> [Prompt] Using the find_pc_partial_function patch description below, explain in one or two sentences why the cache sometimes returned incorrect values when a function had non-contiguous ranges.

> [Text under study]
■ ■ ■ ■ ■
This change adds an optional output parameter BLOCK to
find_pc_partial_function.  If BLOCK is non-null, then *BLOCK will be
set to the address of the block corresponding to the function symbol
if such a symbol was found during lookup.  Otherwise it's set to the
NULL value.  Callers may wish to use the block information to
determine whether the block contains any non-contiguous ranges.  The
caller may also iterate over or examine those ranges.

When I first started looking at the broken stepping behavior associated
with functions w/ non-contiguous ranges, I found that I could "fix"
the problem by disabling the find_pc_partial_function cache.  It would
sometimes happen that the PC passed in would be between the low and
high cache values, but would be in some other function that happens to
be placed in between the ranges for the cached function.  This caused
incorrect values to be returned.

So dealing with this cache turns out to be very important for fixing
this problem.  I explored three different ways of dealing with the
cache.

My first approach was to clear the cache when a block was encountered
with more than one range.  This would cause the non-cache pathway to
be executed on the next call to find_pc_partial_function.

Another approach, which I suspect is slightly faster, checks to see
whether the PC is within one of the ranges associated with the cached
block.  If so, then the cached values can be used.  It falls back to
the original behavior if there is no cached block.

The current approach, suggested by Simon Marchi, is to restrict the
low/high pc values recorded for the cache to the beginning and end of
the range containing the PC value under consideration.  This allows us
to retain the simple (and fast) test for determining whether the
memoized (cached) values apply to the PC passed to
find_pc_partial_function.

Another choice that had to be made regards setting *ADDRESS and
*ENDADDR.  There are three possibilities which might make sense:

1) *ADDRESS and *ENDADDR represent the lowest and highest address
   of the function.
2) *ADDRESS and *ENDADDR are set to the start and end address of
   the range containing the entry pc.
3) *ADDRESS and *ENDADDR are set to the start and end address of
   the range in which PC is found.

An earlier version of this patch implemented option #1.  I found out
that it's not very useful though and, in fact, returns results that
are incorrect when used in the context of determining the start and
end of the function for doing prologue analysis.  While debugging a
function in which the entry pc was in the second range (of a function
containing two non-contiguous ranges), I noticed that
amd64_skip_prologue called find_pc_partial_function - the returned
start address was set to the beginning of the first range.  This is
incorrect for this function.  What was also interesting was that this
first invocation of find_pc_partial_function correctly set the cache
for the PC on which it had been invoked, but a slightly later call
from skip_prologue_using_sal could not use this cached value because
it was now being used to lookup the very lowest address of the
function - which is in a range not containing the entry pc.
■ ■ ■ ■ ■
> [Source material]
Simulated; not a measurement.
{"formula": "C12H12Br2N8", "space_group": "C2/c", "property": "refractive index and optical absorption", "method": {"name": "r²SCAN+rVV10 by independent particles, moved to HSE06's gap, without excitons, local fields, phonons or spin–orbit coupling", "program": "dft", "known_error": "In our tests on three crystals of molecules or rare-gas atoms the refractive index was 6 to 9% too high, partly because their relaxed cells are denser than the measured ones."}, "notes": ["Local fields, which are strong in a molecule or a molecular ion, would lower the index most along its bonds, and can halve the birefringence.", "The onsets rest on HSE06's gap, which is too narrow in such crystals, and leave out excitons, which lower a real edge and so take back much of that error, or reverse it. In our two tests, that gap lay 0.3 and 0.4 eV above the measured edge of absorption.", "Coordinates of k are in the reciprocal axes of the conventional cell.", "The remaining notes are on the crystal's structure and ground state.", "In a crystal of molecules, the gap in r²SCAN+rVV10 was typically 35 to 45% narrower than by G₀W₀ in our tests."], "structure": {"cell": {"a": 15.506, "b": 11.132, "c": 8.775, "beta": 100.82}, "sites": [["C", "4e", 0, 0.0809, 0.25], ["C", "4e", 0, 0.8303, 0.25], ["C", "8f", 0.0598, 0.0189, 0.3592], ["C", "8f", 0.0594, 0.1067, 0.8608], ["C", "8f", 0.1199, 0.1689, 0.9821], ["C", "8f", 0.1298, 0.4578, 0.2813], ["C", "8f", 0.2056, 0.4089, 0.2152], ["H", "4e", 0, 0.1781, 0.25], ["H", "4e", 0, 0.7328, 0.25], ["H", "8f", 0.0697, 0.4606, 0.1945], ["H", "8f", 0.1062, 0.0672, 0.4452], ["H", "8f", 0.1453, 0.4543, 0.8327], ["H", "8f", 0.223, 0.4741, 0.1328], ["H", "8f", 0.2369, 0.1087, 0.6957], ["N", "8f", 0.1163, 0.2854, 0.0157], ["N", "8f", 0.1827, 0.2965, 0.1338], ["N", "8f", 0.1868, 0.1132, 0.0778], ["N", "8f", 0.2257, 0.1953, 0.1734], ["Br", "8f", 0.1042, 0.3539, 0.4484]], "relaxed_in": "r²SCAN+rVV10", "starting_structure": "a measured one from the Crystallography Open Database"}, "values": {"refractive_index_at_long_wavelengths": 1.78, "electronic_permittivity": 3.17, "refractive_index_at_589_nm": 1.83, "refractive_index_at_589_nm_by_polarisation": {"at 34° from a": 1.61, "along b": 1.91, "at 45° from c": 1.95}, "birefringence_at_long_wavelengths": 0.292, "birefringence_at_589_nm": 0.335, "abbe_number": 22, "onset_of_direct_absorption_at_1_per_μm_eV": 4.31, "onset_above_band_gap_eV": 0.14, "onset_of_direct_absorption_at_10_per_μm_eV": 4.53, "direct_absorption_at_589_nm_per_μm": 0, "efficiency_of_an_ideal_solar_cell_0.5_μm_thick_by_direct_absorption_percent": 0.0}, "ground_state": {"method": "r²SCAN+rVV10", "program": "dft", "energy_above_hull_meV_per_atom": 337, "magnetic_order": "none"}, "notes_on_the_results": {"notes": ["Every transition is moved up by 0.73 eV, which makes the least direct gap 4.17 eV, as in HSE06. That is also its band gap.", "The transition across r²SCAN+rVV10's least direct gap, at the zone-boundary point k = (1, 0, 0), is forbidden or nearly so: its Kane energy 2|p|²/m is under 0.01 eV. The first transition at that point whose mean Kane energy is 1 eV or more lies 0.43 eV higher.", "Some polarisation reaches 1 per μm at 4.27 eV, and at 4.94 eV all of them do, a spread of 0.68 eV. The first polarisation lies at 30° from c and the last at 33° from a, 76° apart.", "Up to 11 eV, the mean ε₂, smoothed by 0.1 eV, has peaks of 3.7 at 4.9 eV, 2.4 at 7.3 eV and 2.7 at 9.2 eV.", "The remaining notes are on the crystal's structure and ground state.", "Its volume ends 6% smaller than in the measured structure from which it began. The calculation leaves out thermal and zero-point expansion."]}, "run_times": {"this_property": ["HSE06 single point with band energies (68 atoms, 9 k-points, bands at 6 k-points): 55 s on 16 vCPUs (AMD EPYC).", "r²SCAN+rVV10 single point with independent-particle optics (68 atoms, 24 k-points, 12-point k-mesh for the optics, 287 bands, k·p interpolation between the k-points): 62 s on 16 vCPUs (Intel Xeon).", "r²SCAN+rVV10 single point with independent-particle optics (68 atoms, 24 k-points, 1 k-point for the optics, 98 empty bands): 47 s on 16 vCPUs (Intel Xeon).", "Together these used 44 vCPU-minutes."]}}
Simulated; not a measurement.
{"formula": "KY(NH2)4", "space_group": "C2/c", "property": "orbital make-up of the electronic states", "method": {"name": "r²SCAN, with Löwdin's projections of the states", "program": "our DFT code", "known_error": "In our tests on 61 crystals, our DFT code and VASP agreed within 0.05 eV on a centre and 1 point on a share nine times in ten, but another choice of orbitals often changes a share by 10 to 60% of itself, and typically moves a centre by 0.1 eV, or by 0.3 for an early metal's d and 0.7 for a metal's p."}, "notes": ["Our DFT code projects the states on free atoms' orbitals, made orthogonal by Löwdin's method, and our own script averages over energy, so counts and shares are approximate.", "A shell's centre is the mean energy of the middle 80% of its filled states, over all its element's atoms, and its marks are the means around their 10% and 90% points. Its count includes its share of the bonds, so a formally empty shell has one too.", "What a shell has below the lowest energy that is counted, as in the 2s bands of N, O and F, is left out, so its count can be short.", "Energies are from the valence-band top, and states are counted down to −12 eV, or −17 for K 3p. A shell may have gaps between its marks, so its centre is a mean and needn't be a level. Weight in a distant band can pull a mark far out, and the centre too.", "The shares of the highest filled and the lowest empty state are means over any states that are degenerate with them. Those within 0.3 eV can differ, since a flatter band nearby can outweigh that state.", "The d shell of Y is wide enough to take in part of the neighbours' states, so its weight in the filled states can be too high.", "The remaining notes are on the crystal's structure and ground state.", "The gap in r²SCAN is typically 20 to 30% too narrow, by our tests."], "caution": "Some of these results are doubtful; see the notes after them.", "values": {"filled_shells": {"K 3p": {"electrons_per_atom": 6.0, "centre_eV": -12.5, "lower_mark_eV": -12.6, "upper_mark_eV": -12.4}, "Y 4d": {"electrons_per_atom": 1.2, "centre_eV": -2.17, "lower_mark_eV": -4.5, "upper_mark_eV": -0.3}, "N 2p": {"electrons_per_atom": 4.4, "centre_eV": -2.62, "lower_mark_eV": -6.0, "upper_mark_eV": -0.2}, "H 1s": {"electrons_per_atom": 0.4, "centre_eV": -5.53, "lower_mark_eV": -6.3, "upper_mark_eV": -2.9}}, "shares_within_0.3_eV_of_the_valence_band_top_percent": {"N 2p": 92, "Y 4d": 4, "the rest": 4}, "shares_within_0.3_eV_of_the_conduction_band_bottom_percent": {"H 1s": 19, "N 2p": 8, "the rest": 73}, "shares_of_the_highest_filled_state_percent": {"N 2p": 93, "Y 4d": 3, "the rest": 3}, "shares_of_the_lowest_empty_state_percent": {"H 1s": 18, "N 2p": 5, "the rest": 77}}, "structure": {"cell": {"a": 7.233, "b": 16.556, "c": 5.931, "beta": 120.32}, "sites": [["K", "4e", 0, 0.1945, 0.25], ["Y", "4e", 0, 0.434, 0.25], ["N", "8f", 0.2137, 0.4544, 0.7115], ["N", "8f", 0.2115, 0.3349, 0.2036], ["H", "8f", 0.1355, 0.0224, 0.2051], ["H", "8f", 0.1406, 0.1483, 0.7607], ["H", "8f", 0.1488, 0.3059, 0.0282], ["H", "8f", 0.216, 0.416, 0.8477]], "relaxed_in": "r²SCAN", "starting_structure": "a calculated one from the Materials Project"}, "ground_state": {"method": "r²SCAN", "program": "our DFT code", "energy_above_hull_meV_per_atom": 0, "magnetic_order": "none"}, "notes_on_the_results": {"notes": ["The highest energy at which K 3p holds most of the states is −12.37 eV, and the next band begins 5.80 eV above that.", "The rest of the states lies in shells that aren't named, such as most elements' outer s, or in no orbital, as between the atoms. At the conduction-band bottom it is so large that the named shells are a poor description. Most metals' empty p shells aren't projected on, so their neighbours' counts and shares take in part of that weight."]}, "run_times": {"this_property": ["Our DFT code, r²SCAN single point with density of states (28 atoms, 5×5×5 k-mesh, 11×11×11 k-mesh for the density of states): 55 s on 16 vCPUs (AMD EPYC)."]}}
■ ■ ■ ■ ■
> [Answer box] The PC passed in could fall between the low and high cache values yet belong to another function placed between the ranges of the cached function. The cached values were then returned for a PC that was not in the cached function.